This post is part of our on-going series in which ATM invites the occasional post from a number of Smithsonian Institution guest bloggers: the historians, researchers and scientists who curate the collections and archives at the museums and research facilities. Today, Amy Henderson from the National Portrait Gallery weighs in on celebrity stars and history. She last wrote for us about food at the Portrait Gallery.
Usually, the Grammy Awards ceremony is a thunder-and-light show that celebrates the year’s best performers in recorded music. This year, the death of Whitney Houston on the eve of that much-anticipated honors ceremony cast a giant pall over the event. The sudden death of such a blazing star delivered an electric jolt to our collective fantasies of the celebrity as a creature beyond-the-pale and larger than life. It is always disconcerting to find that they are, like us, all too human.
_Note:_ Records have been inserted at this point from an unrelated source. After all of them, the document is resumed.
Computed values

the RPA on the volume (on PBEsol's orbitals) run on RaBaTe2 (R-3m) finished: RPA equilibrium volume = 44.71 Å3/atom
the RPA on the volume (on PBEsol's orbitals) run on In2MgPo4 (I-4) finished: RPA equilibrium volume = 36.93 Å3/atom
the RPA on the volume (on PBEsol's orbitals) run on CeF6Mg (Fm-3m) finished: RPA equilibrium volume = 17.81 Å3/atom
the RPA on the volume (on PBEsol's orbitals) run on Ba4InNbO8 (Cmmm) finished: RPA equilibrium volume = 16.51 Å3/atom
the RPA on the volume (on PBEsol's orbitals) run on RbScS2 (R-3m) finished: RPA equilibrium volume = 23.85 Å3/atom; vs experiment: volume = 23.98 Å³/atom (293 K, diffraction)
the RPA on the volume (on PBEsol's orbitals) run on Li2TiF6 (P42/mnm) finished: RPA equilibrium volume = 10.63 Å3/atom; vs experiment: volume = 10.64 Å³/atom (diffraction)
the RPA on the volume (on PBEsol's orbitals) run on BrCs5I4 (R-3m) finished: RPA equilibrium volume = 45.31 Å3/atom
the RPA on the volume (on PBEsol's orbitals) run on Zn3VSiN5 (P1) finished: RPA equilibrium volume = 11.20 Å3/atom
the RPA on the volume (on PBEsol's orbitals) run on hexasodium disilicate (Na6Si2O7) (P1) finished: RPA equilibrium volume = 12.87 Å3/atom
the RPA on the volume (on PBEsol's orbitals) run on tetragonal lithium metaborate finished: RPA equilibrium volume = 7.15 Å3/atom; vs experiment: LiBO2 (P21/c): volume = 9.26 Å³/atom (diffraction)
the RPA on the volume (on PBEsol's orbitals) run on Li3OF (R-3m) finished: RPA equilibrium volume = 8.74 Å3/atom
the RPA on the volume (on PBEsol's orbitals) run on Cu5ScS4 (P2/m) finished: RPA equilibrium volume = 16.04 Å3/atom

formula  symmetry  method  ΔHf [eV atom⁻¹]  observed
PbSiF6  R-3m  DFT (PBE)  -2.9  -
tetragonal RbCrF₃ (rubidium chromium fluoride)  P4/mbm, no. 127  r²SCAN+U  -2.9  -
Y2MgN  P63/mmc  DFT (r2SCAN)  -0.9  -
LiI  Im-3  hybrid DFT (HSE06)  -1.2  LiI (Fm-3m): formation enthalpy = -64.8 kcal/mol (single crystal, 298 K)
ZrTa6B4C5  R-3m  DFT (r2SCAN)  -0.8  -
HPO3  Pbcm  r²SCAN+D4  -1.9  HPO3 (phase not stated): formation enthalpy = -948.5 kJ/mol, or -1.966 eV/atom (single crystal, 298 K)
KMo3Te3  P63/m  DFT (r2SCAN)  -0.6  -
cubic CsBaPaZrO₆  F4̄3m, no. 216  DFT (r2SCAN)  -3.4  -
orthorhombic LuB₃O₆  Ibam, no. 72  DFT (PBE)  -2.7  -
Mg2Zn3S5  C2  DFT (r2SCAN)  -1.2  -
KCuF5  P-1  DFT (r2SCAN)  -1.9  -
Lu2Pt6B  Fm-3m  DFT (r2SCAN)  -1.1  -
tetragonal Si(O₂)₂  I4₁/amd, no. 141  DFT (r2SCAN)  -1.1  -
tetragonal MoOF₃  I4mm, no. 107  r²SCAN+D4  -2.5  -
hexagonal LaPtP (lanthanum platinum phosphide)  P6₃/mmc, no. 194  DFT (r2SCAN)  -1.6  -
orthorhombic Ba₂Cu₂MgS₄ (barium copper magnesium sulfide)  Fddd, no. 70  r²SCAN+rVV10  -1.1  -
rhombohedral CsAtF₆  R3̄, no. 148  r²SCAN+rVV10  -2.3  -
orthorhombic RhPd₈Pb intermetallic  Amm2, no. 38  DFT (PBE)  -0.1  -
tetragonal K₃Ta₂W₂O₁₂ (potassium tantalum tungsten oxide)  P4/mmm, no. 123  DFT (r2SCAN)  -2.6  -
hexagonal NaRh₆Ge₄ (sodium rhodium germanide)  P6̄m2, no. 187  DFT (r2SCAN)  -0.5  -
tetragonal PrFeO₃ (praseodymium iron oxide)  I4/mmm, no. 139  DFT (r2SCAN)  -2.7  PrFeO3 (Pnma): formation enthalpy = -2.829 eV/atom (compiled experimental thermochemistry)
cubic CaNiH₃ (calcium nickel hydride)  Pm3̄m, no. 221  DFT (PBEsol)  -0.6  -
monoclinic TlCrCl₃ (thallium chromium chloride)  C2/c, no. 15  r²SCAN+U  -1.3  -
hexagonal Rb₃AuS (rubidium gold sulfide)  P6₃/mmc, no. 194  r²SCAN+rVV10  -0.8  -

## amorphous InGaZnO4 (cooled at 3 K/ps), Ga atom (bonded to 5 O; 2.94 Å from the defect) at an O vacancy holding one H (charge +1; as H on metal; the missing O was bonded to 3 In; nearest metals In at 1.9 Å, In at 2.2 Å, In at 2.3 Å, Ga at 2.9 Å and Ga at 3.5 Å)
DFT-r2SCAN results
remark: such values missed their lab check; a learned potential made the glass
⁷¹Ga quadrupolar coupling constant C_Q: -9.2 MHz
EFG asymmetry parameter η: 0.77

## amorphous Ga2O3, Ga atom (bonded to 4 O; to 5 O without the defect; 2.36 Å from the defect) at an O vacancy (charge +2; the missing O was bonded to 4 Ga; nearest metals Ga at 2.1 Å, Ga at 2.2 Å, Ga at 2.3 Å, Ga at 2.4 Å and Ga at 3.3 Å)
LAK on r²SCAN geometries results
remark: such values missed their lab check; a learned potential made the glass
⁷¹Ga quadrupolar coupling constant C_Q: 18.0 MHz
Computed values

Q: What does DFT-HSE06 give for the (110) surface of AuSbTe (C2/c) (12.6 Å film)?
A: The surface formation energy is 0.17 J/m2.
Computed values

- ZnHg3S4 in R3m: r2SCAN meta-GGA ρ_calc 6.789 g/cc, average distance from each atom to its closest neighbor 2.467 Å, cell parameter a 4.077 Å, unit-cell parameter c 40.53 Å, mean bond length between the S site and its 4 nearest neighbours 2.512 Å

Q: What does r²SCAN+U+rVV10 give for 2H delafossite YCuO₂?
A: The magnetization M is 0.00 μ_B/atom.

Task: estimate the DFT-r2SCAN result for GaO (Imm2).
Answer: B0 76 GPa

Q: What does DFT-HSE06 give for AgMg₂AlSe₄ (Pmn2₁, No. 31)?
A: The theoretical energy band gap is 3.05 eV.

Task: estimate the DFT-r2SCAN result for the (21-30) surface of ZrTi3 (P63/mmc).
Answer: surface energy γ 2.00 J/m²

Task: estimate the r²SCAN+DMFT on the frontier bands at 600 K result for bilayer ruthenate Ca₃Ru₂O₇ (bands: r2scan, kelvin: 600).
Answer: instantaneous on-site magnetic moment along a single axis from dynamical mean-field theory applied to the frontier bands 1.95 Bohr magnetons

Q: What does DFT-r2SCAN give for the (110) surface of LiCuO (I4/mmm)?
A: The E_vac − E_VBM is 3.86 eV.

Task: estimate the DFT-r2SCAN result for InGaAl₂O₆ (C2/c, No. 15).
Answer: B0 125 GPa

Q: What does r²SCAN+DMFT at 600 K with a fixed double counting, paramagnetic give for MnFe₇ (Im3̄m, No. 229)?
A: The theoretical paramagnetic-phase band gap from dynamical mean-field theory is 0.0 eV, the maximum instantaneous local moment along a single axis (DMFT) is 2.97 Bohr magnetons and the long-lived local magnetic moment (DMFT) is 2.42 Bohr magnetons.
{"compound": "CsAlAs2Se5", "space_group": "P1", "system": "(1-20) surface", "method": "r2SCAN", "surface energy σ [J m⁻²]": 0.24}
{"compound": "orthorhombic Ir5MnRe4", "space_group": "Pmma", "method": "r2SCAN", "magnetic moment [μ_B/atom]": 0.00}
{"compound": "orthorhombic AuBa3O4", "space_group": "Pmma", "method": "r2SCAN+rVV10", "atomic volume [Å3/atom]": 18.9}
{"compound": "melilite-type Be2Y2SiO7", "method": "an estimate of Ce³⁺'s light (PBEsol ΔSCF and a learned potential's force constants)", "Ce(III) luminescence Stokes shift (est.) [eV]": 0.14, "estimated spectral width of each of the two luminescence bands of trivalent cerium at 300 K [meV]": 166}
{"compound": "hexagonal HfCaN2", "space_group": "P6_3mc", "method": "r2SCAN", "calculated band gap [eV]": 1.14}
{"compound": "HoNi6Pt24Pb", "space_group": "Pm-3m", "method": "r2SCAN", "remark": "4f moments left out", "largest local moment [μB]": 1.27, "saturation magnetization [T]": 0.08, "magnitude of the spin polarisation of the Fermi-level density of states [%]": 1, "FM stabilisation energy against the most favourable competing order [meV per magnetic atom]": -13.7}
{"compound": "rhombohedral V3Mn2CoO8", "space_group": "R-3m", "method": "r2SCAN", "remark": "the magnetic order is undecided", "magnetic moment [μ_B/atom]": 0.00}
{"compound": "orthorhombic Bi2NiTb5(011)", "space_group": "Pnma", "method": "r2SCAN", "E_vac − EF [eV]": 3.34}
{"compound": "KNi2AlO6", "space_group": "Cmcm", "method": "r2SCAN+U", "atomic volume [Å3/atom]": 12.9}
{"compound": "orthorhombic La3AsN", "space_group": "Cmcm", "method": "r2SCAN", "bulk modulus K [GPa]": 71}
{"compound": "triclinic Sn16NbSc2Lu5", "space_group": "P-1", "method": "r2SCAN", "bulk modulus K [GPa]": 70}
{"compound": "rhombohedral IrRe3Y2(01-12)", "space_group": "R-3m", "method": "r2SCAN", "E_vac − EF [eV]": 3.82}
{"compound": "rhombohedral WTi6Sc2N9", "space_group": "R3m", "method": "r2SCAN", "E_form [eV per atom]": -1.79}
{"compound": "Lu2HfSnS6", "space_group": "Pmc21", "method": "HSE06", "calculated band gap [eV]": 1.03}
{"compound": "triclinic W2BiSe3SBr2Cl(001)", "space_group": "P-1", "method": "r2SCAN", "surface energy σ [J m⁻²]": 0.02}
{"compound": "cubic Mg3GeS4", "space_group": "Pm-3m", "method": "r2SCAN+rVV10", "D_calc [g/cm³]": 3.16, "E_compound − E_competing phases [meV per atom]": 63, "cohesive energy per atom [eV per atom]": 4.03, "electronic density of states at the Fermi level N(EF) [per eV per atom]": 0.00}
{"compound": "tetragonal Pt5Ni21Ta5Te10", "space_group": "I4", "method": "r2SCAN", "E_form [eV per atom]": -0.26}
{"compound": "orthorhombic RhMg2B6(231)", "space_group": "Pbam", "method": "r2SCAN", "surface energy σ [J m⁻²]": 2.01}
{"compound": "cubic SnNiLi", "space_group": "F-43m", "method": "r2SCAN", "D_calc [g/cm³]": 5.94, "E_compound − E_competing phases [meV per atom]": 186, "cohesive energy per atom [eV per atom]": 3.29, "electronic density of states at the Fermi level N(EF) [per eV per atom]": 0.54}
{"compound": "rhombohedral NiGeB2O6", "space_group": "R-3", "method": "r2SCAN+U", "bulk modulus K [GPa]": 193}
{"compound": "orthorhombic Ga2PtSc(021)", "space_group": "Cmcm", "method": "r2SCAN", "E_vac − EF [eV]": 3.92}
{"compound": "trigonal SbSiAs4Te3(0001)", "space_group": "P-3", "method": "r2SCAN", "surface energy σ [J m⁻²]": 0.03}
{"compound": "orthorhombic Ag2SiTe3", "space_group": "Cmc2_1", "method": "HSE06", "calculated direct band gap [eV]": 1.36, "calculated E_gap with SO coupling [eV]": 1.14, "D_calc [g/cm³]": 5.66, "E_compound − E_competing phases [meV per atom]": 1}
{"compound": "triclinic Nb8Ag5O24", "space_group": "P1", "method": "r2SCAN", "shear modulus of elasticity [GPa]": 62, "modulus of elasticity in tension [GPa]": 162}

{"formula": "Hf₃AsN₃", "sg": "C2/m, no. 12", "xc": "r²SCAN", "modulus of rigidity (G) [GPa]": 86, "Young modulus [GPa]": 219}
{"formula": "Pd-Ga compound PdGa₂", "sg": "Im-3m, no. 229", "xc": "r²SCAN", "modulus of rigidity (G) [GPa]": 41, "Young modulus [GPa]": 110}
{"formula": "KZr5Se6", "sg": "P-6m2", "xc": "GGA-PBEsol", "modulus of rigidity (G) [GPa]": 56, "Young modulus [GPa]": 139}
{"formula": "Co-Rh compound Co₂Rh", "sg": "C2/m, no. 12", "xc": "r²SCAN", "modulus of rigidity (G) [GPa]": 86, "Young modulus [GPa]": 227}
{"formula": "K₂Ba(VO)₂(P₂O₇)₂", "sg": "Cm, no. 8", "xc": "r2SCAN+U", "modulus of rigidity (G) [GPa]": 30, "Young modulus [GPa]": 76}
{"formula": "ordered Ga₀.₅Al₀.₅Te", "sg": "R3m, no. 160", "xc": "r²SCAN", "modulus of rigidity (G) [GPa]": 12, "Young modulus [GPa]": 29}
{"formula": "Ag2Te3O8", "sg": "P21/c", "xc": "r²SCAN", "modulus of rigidity (G) [GPa]": 29, "Young modulus [GPa]": 72}
{"formula": "sodium copper selenide NaCuSe", "sg": "P4/nmm, no. 129", "xc": "r²SCAN", "modulus of rigidity (G) [GPa]": 23, "Young modulus [GPa]": 60}
{"formula": "zinc gallium sulfide Zn₂Ga₂S₅", "sg": "P1, no. 1", "xc": "r²SCAN", "modulus of rigidity (G) [GPa]": 30, "Young modulus [GPa]": 76}
{"formula": "Cs2C14Te3", "sg": "P-1", "xc": "r2SCAN+rVV10", "modulus of rigidity (G) [GPa]": 39, "Young modulus [GPa]": 96}
{"formula": "InGaN2", "sg": "P-4m2", "xc": "r²SCAN", "modulus of rigidity (G) [GPa]": 76, "Young modulus [GPa]": 198}
{"formula": "ordered AuGa₀.₅Al₁.₅", "sg": "Pn-3m, no. 224", "xc": "r²SCAN", "modulus of rigidity (G) [GPa]": 38, "Young modulus [GPa]": 103}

DFT results

Ni3TiSi8 (C2/m, No. 12), substitutional Sb on the Si site (site 2 of 4), 1 in 24 by r²SCAN+SOC (remark: doubtful: it includes the strain energy of another functional's geometry) → substitution energy E_sub 2.03 eV
(110)-oriented cadmium sulfide surface (P42/mnm, No. 136), 12.5 Å film by N12-SX → computed min. direct gap 0.584 eV [observed: bulk CdS (P63mc): band gap 2.4 eV (295 K)]
ScYSe2 (R3m, No. 160) by PET-OMat-S (machine-learned potential) (remark: without LO-TO splitting) → highest-frequency Γ mode without LO–TO splitting 232 cm^-1
Ni2RhSc3Ge3 (Amm2, No. 38) by PBEsol → optical reflectivity at a wavelength of 589 nm 47.43 %, refractive index n (λ = 589 nm) 3.399, extinction coefficient κ (λ = 589 nm) 2.552, refractive index n (λ = 193 nm) 1.672, extinction coefficient κ (λ = 193 nm) 1.993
* Li2ScGaSe2Te2 (space group P1): PBEsol hole effective mass (harmonic mean over directions) 0.614 mₑ
* Pb4ZnSeTe4 (space group R3m): AM05 hole effective mass (harmonic mean over directions) 0.507 mₑ
* O2ClF (space group Cc): r²SCAN+D3(BJ) hole effective mass (harmonic mean over directions) 3.606 mₑ
* Sn2Ta2O7 (space group C2/m), +2% biaxial strain in the (001) plane: PBEsol hole effective mass (harmonic mean over directions) 0.888 mₑ, strain energy Es 5.265 meV per atom, mean biaxial stress (tension positive) 3.191 GPa
* HfTiO4 (space group Pm), on the lattice of HfZrO4: TASK (remark: doubtful) hole effective mass (harmonic mean over directions) 1.331 mₑ
* MgPbHg6Se8 (space group Pm): r2SCAN (remark: doubtful) hole effective mass (harmonic mean over directions) 1.091 mₑ
* RbY2TlSe4 (space group P-6m2), -1% biaxial strain in the (11-20) plane: LAK hole effective mass (harmonic mean over directions) 0.835 mₑ
* C4H8N10S8 (space group P-1): rVV10 (remark: doubtful) hole effective mass (harmonic mean over directions) 2.562 mₑ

{"compound": "Al2 As3 In1", "space_group": "Cc, monoclinic", "method": "HSE06 hybrid DFT", "calculated least direct gap [eV]": 2.04, "calculated band gap with spin-orbit coupling [eV]": 1.94}
{"compound": "AlB2-type ZrB2", "space_group": "P6/mmm", "system": "interstitial H", "method": "r2SCAN meta-GGA", "change of the cell's net moment with one H atom added [μB]": 0.00}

Computed values

[r2SCAN] Sc5N4 in R-3m (remark: doubtful: it includes the strain energy of another functional's geometry): formation energy = -1.96 eV atom⁻¹
[B3PW91] RuTaAs in F-43m, (111) in-plane biaxial strain of +3%, no out-of-plane cell relaxation: computed smallest valence-to-conduction band gap at the same k-point = 1.463 eV
[MACE-MPA-0 (machine-learned potential)] PtLaSi in Fdd2: highest Γ-point phonon frequency of the simulation cell = 288.0 cm^-1
[HSEsol] NbC in Cmcm: lowest zone-center optical phonon frequency (negative if imaginary) = 204.7 cm^-1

Our relationship to celebrities is complicated. We love them, and we love to trash them. We copy their “look”—hair, clothes, body type—and relish the endless gossip the media churns out for our delectation. In our heart-of-hearts, we like to think of celebrities as being just like us—except thinner, more glamorous, and from a universe sprinkled with stardust. Because I study media and celebrity culture, I’ve been lucky enough over the years to cross paths with some of these iconic creatures. I met with Katharine Hepburn in the late 1980s and early 90s to discuss obtaining a painting that Everett Raymond Kinstler did of her in 1982 for the National Portrait Gallery. American History Museum curator Dwight Blocker Bowers and I interviewed Ginger Rogers and gleaned priceless tidbits and back story for our exhibition on musicals, “Red, Hot and Blue.” Gregory Peck came to see that exhibition, and Dwight and I somehow managed not to faint as we toured that great American actor through the show.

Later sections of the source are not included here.